Files
yabridge/docs/architecture.md
T
2021-07-22 14:28:27 +02:00

262 lines
16 KiB
Markdown

# Architecture
- [General architecture](#general-architecture)
- [Communication](#communication)
- [Editor embedding](#editor-embedding)
- [VST2 plugins](#vst2-plugins)
- [VST3 plugins](#vst3-plugins)
- [Audio buffers](#audio-buffers)
## General architecture
The project consists of multiple components: several native Linux plugins
(`libyabridge-vst2.so` for VST2 plugins, and `libyabridge-vst3.so` for VST3
plugins) and a few different plugin host applications that can run under Wine
(`yabridge-host.exe`/`yabridge-host.exe.so`, and
`yabridge-host-32.exe`/`yabridge-host-32.exe.so` if the bitbridge is enabled).
The main idea is that when the host loads a plugin, the plugin will try to
locate the corresponding Windows plugin, and it will then start a Wine process
to host that Windows plugin. Depending on the architecture of the Windows plugin
and the configuration in the `yabridge.toml` config files (see the readme for
more information), yabridge will pick between the four plugin host applications
named above. When a plugin has been configured to use plugin groups, instead of
spawning a new host process the plugin will try to connect to an existing group
host process first and ask it to host the Windows plugin within that process.
### Communication
Once the Wine plugin host has started or the group host process has accepted the
request to host the plugin, communication between the native plugin and the
Windows plugin host will be set up using a series of Unix domain sockets. How
exactly these are used and distributed depends on the plugin format but the
basic approach remains the same. When the plugin or the host calls a function or
performs a callback, the arguments to that function and any additional payload
data gets serialized into a struct which then gets sent over the socket. This is
done using the [bitsery](https://github.com/fraillt/bitsery) binary
serialization library. On the receiving side there will be a thread idly waiting
for data to be sent over the socket, and when it receives a request it will pass
the payload data over to the corresponding function and then returns the results
again using the same serialization process.

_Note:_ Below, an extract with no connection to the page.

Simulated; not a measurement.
{"formula": "Li2CeVO4", "space_group": "I-4m2", "property": "relaxed structure and formation energy", "method": {"name": "r²SCAN+U (U = 1 eV on Ce and 1 eV on V)", "program": "dft", "known_error": "On oxides and halides of Ce and uranium in our tests, it missed measured formation enthalpies by 0.04 eV per atom on average."}, "notes": ["A learned potential took the relaxation's first steps, and DFT finished it. No distortion of lower symmetry was looked for, except any that an order of spins or orbitals brings, so the crystal may be unstable against one.", "The hull is built from a list of measured and predicted phases of these elements, in the same method. Most of those were relaxed by a learned potential and then loosely by DFT, which in a few left the potential's cell as it was.", "The energies of the metals with a U, and of O₂, F₂ and Cl₂, each have a shift that is fitted to measured formation enthalpies.", "A label such as Li1 counts that element's sites, in the structure's order.", "The formation energy is relative to bcc Li, Ce's fitted energy, V's fitted energy and O₂'s fitted energy.", "Our list of phases has no other structure of this formula, so none was compared.", "Its gap is called direct or indirect in the zone of the magnetic cell, which is twice as large as the crystal's primitive cell and folds its bands.", "In our tests on oxides, the gap in r²SCAN with a U missed measured ones by 0.5 eV on average, and was about as often too wide as too narrow.", "r²SCAN+U can choose the wrong magnetic order, or give one to a crystal that really has none."], "structure": {"cell": {"a": 4.443, "c": 8.944}, "sites": [["Li", "2a", 0, 0, 0], ["Li", "2c", 0, 0.5, 0.25], ["Ce", "2b", 0, 0, 0.5], ["V", "2d", 0, 0.5, 0.75], ["O", "4e", 0, 0, 0.2467], ["O", "4f", 0, 0.5, 0.5148]], "relaxed_in": "r²SCAN+U (U = 1 eV on Ce and 1 eV on V)", "before_relaxation": {"source": "a calculated one from the Alexandria database", "space_group": "I-4m2", "cell": {"a": 4.491, "c": 9.047}, "sites": [["Li", "2a", 0, 0, 0], ["Li", "2c", 0, 0.5, 0.25], ["Ce", "2b", 0, 0, 0.5], ["V", "2d", 0, 0.5, 0.75], ["O", "4e", 0, 0, 0.2504], ["O", "4f", 0, 0.5, 0.5127]]}}, "values": {"formation_energy_eV_per_atom": -2.681, "energy_above_hull_meV_per_atom": 126, "band_gap_eV": 1.02, "gap_is_direct": false, "least_direct_gap_eV": 1.05, "density_g_per_cm3": 5.06, "volume_Å3_per_atom": 11.03, "magnetic_order": "antiferromagnetic", "kind_of_order_is_decided_in_this_method": true, "net_moment_μB_per_formula_unit": 0.0, "dimensions_of_bonding": 3, "is_polar": false, "nearest_neighbours_Å": {"V–O": 2.1, "Li–O": 2.21, "Ce–O": 2.23}, "neighbours": {"Li1": "6 O (2 at 2.21 and 4 at 2.23 Å) [LiO₆ octahedron, angles 87 to 93°]", "Li2": "6 O (4 at 2.22 and 2 at 2.37 Å) [LiO₆ octahedron]", "Ce": "6 O (4 at 2.23 and 2 at 2.27 Å) [CeO₆ octahedron, angles 87 to 93°]", "V": "6 O (2 at 2.10 and 4 at 2.22 Å) [VO₆ octahedron]", "O1": "3 Li (1 at 2.21 and 2 at 2.22 Å), 2 V at 2.22 Å and 1 Ce at 2.27 Å", "O2": "1 V at 2.10 Å, 3 Li (2 at 2.23 and 1 at 2.37 Å) and 2 Ce at 2.23 Å"}, "shortest_distances_of_other_pairs_Å": {"Li–Ce": 3.14, "Li–V": 3.14, "Li–Li": 3.15, "Ce–V": 3.15}, "lowest_mixture_of_other_formulas": [{"formula": "LiVO2", "space_group": "R-3m", "share_of_atoms": 0.5, "formation_energy_eV_per_atom": -2.481, "structure_is_from": "the Materials Project"}, {"formula": "Ce2O3", "space_group": "Ia-3", "share_of_atoms": 0.312, "formation_energy_eV_per_atom": -3.795, "structure_is_from": "the Materials Project"}, {"formula": "Li2O", "space_group": "Fm-3m", "share_of_atoms": 0.188, "formation_energy_eV_per_atom": -2.031, "structure_is_from": "the Materials Project"}], "energy_above_that_mixture_meV_per_atom": 126}, "notes_on_the_results": {"notes": ["Through its 6 O, Li1 shares edges with 4 Li, 4 Ce and 4 V, and corners with 4 Li (Li–O–Li 173°) and 2 Ce. Through its 6 O, Li2 shares edges with 4 Li, 4 Ce and 4 V, and corners with 4 Li (Li–O–Li 178°) and 2 V. Through its 6 O, Ce shares edges with 8 Li and 4 V, and corners with 2 Li and 4 Ce (Ce–O–Ce 173°). Through its 6 O, V shares edges with 8 Li and 4 Ce, and corners with 2 Li and 4 V (V–O–V 178°).", "Occupations of the f and d shells' natural orbitals, out of 1 for each spin, with U = 1 eV on Ce and 1 eV on V: Ce, 0.15, 0.12, 0.09, 0.05, 0.04, 0.03, 0.01 in both spins; V, majority 0.96, 0.89 × 2, 0.18, 0.16 and minority 0.15, 0.13, 0.05 × 3."]}, "run_times": {"relaxation_and_ground_state": ["The learned potential PET-OMat, first guess at the structure, which DFT may not use (8 atoms): 9 s on 4 vCPUs (Intel Xeon).", "r²SCAN+U single point, 8 runs: from 13 s (8 atoms, 128 k-points, light settings) to 79 s (8 atoms, 600 k-points, spin-polarised) on 4 vCPUs (Intel Xeon), summing to 4.9 min.", "r²SCAN+U single point (16 atoms, 216 k-points, spin-polarised): 70 s on 16 vCPUs (Intel Xeon).", "r²SCAN+U relaxation (8 atoms, 200 k-points, spin-polarised, 6 steps): 2.0 min on 4 vCPUs (Intel Xeon).", "r²SCAN+U relaxation (16 atoms, 60 k-points, spin-polarised, 6 steps): 32 s on 16 vCPUs (Intel Xeon).", "r²SCAN+U single point with band energies, 2 runs (16 atoms, 216 k-points, spin-polarised): 58 s (bands at 26 k-points) and 59 s (bands at 78 k-points) on 16 vCPUs (Intel Xeon).", "Together these used 87 vCPU-minutes."]}}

One important detail for this approach is the ability to spawn additional
sockets when needed. Because reads and writes on these sockets are necessarily
blocking (requests may not arrive out of order, and on the receiving side there
is no other work to do anyways), a socket can only be used to handle a single
function call at a time. This can cause issues with certain mutually recursive
function calling sequences, particularly when dealing with opening and resizing
editors. To work around this, for some sockets yabridge will spawn an additional
background thread that asynchronously accepts new connections on that socket
endpoint. When the host or the plugin wants to call a function over a socket
that is currently being written to (i.e. when the mutex for that socket is
locked), yabridge will make a new socket connection and it will send the payload
data over that new socket. This will cause a new thread to be spawned on the
receiving side which then handles the request. All of this behaviour is
encapsulated and further documented in the `AdHocSocketHandler` class and all of
the classes derived from it.
Another important detail when it comes to communication is the handling of
certain function calls on the Wine plugin host side. On Windows anything that
interacts with the Win32 message loop or the GUI has to be done from the same
thread (or typically the main thread). To do this yabridge will execute certain
'unsafe' functions that are likely to interact with these things from the main
thread. The main thread also periodically handles Win32 and optionally also X11
events (when there are open editors) using a Boost.Asio timer, so these function
calls can all be done from that same thread by posting a task to the Boost.Asio
IO context.
On the native Linux side it usually doesn't matter which thread functions are
called from, but since REAPER does not allow any function calls that interact
with the GUI from any non-GUI threads, we'll also do something similar when
handling `audioMasterSizeWindow()` for VST2 plugins
`IPlugFrame::resizeView()`/`IContextMenu::popup()` for VST3 plugins.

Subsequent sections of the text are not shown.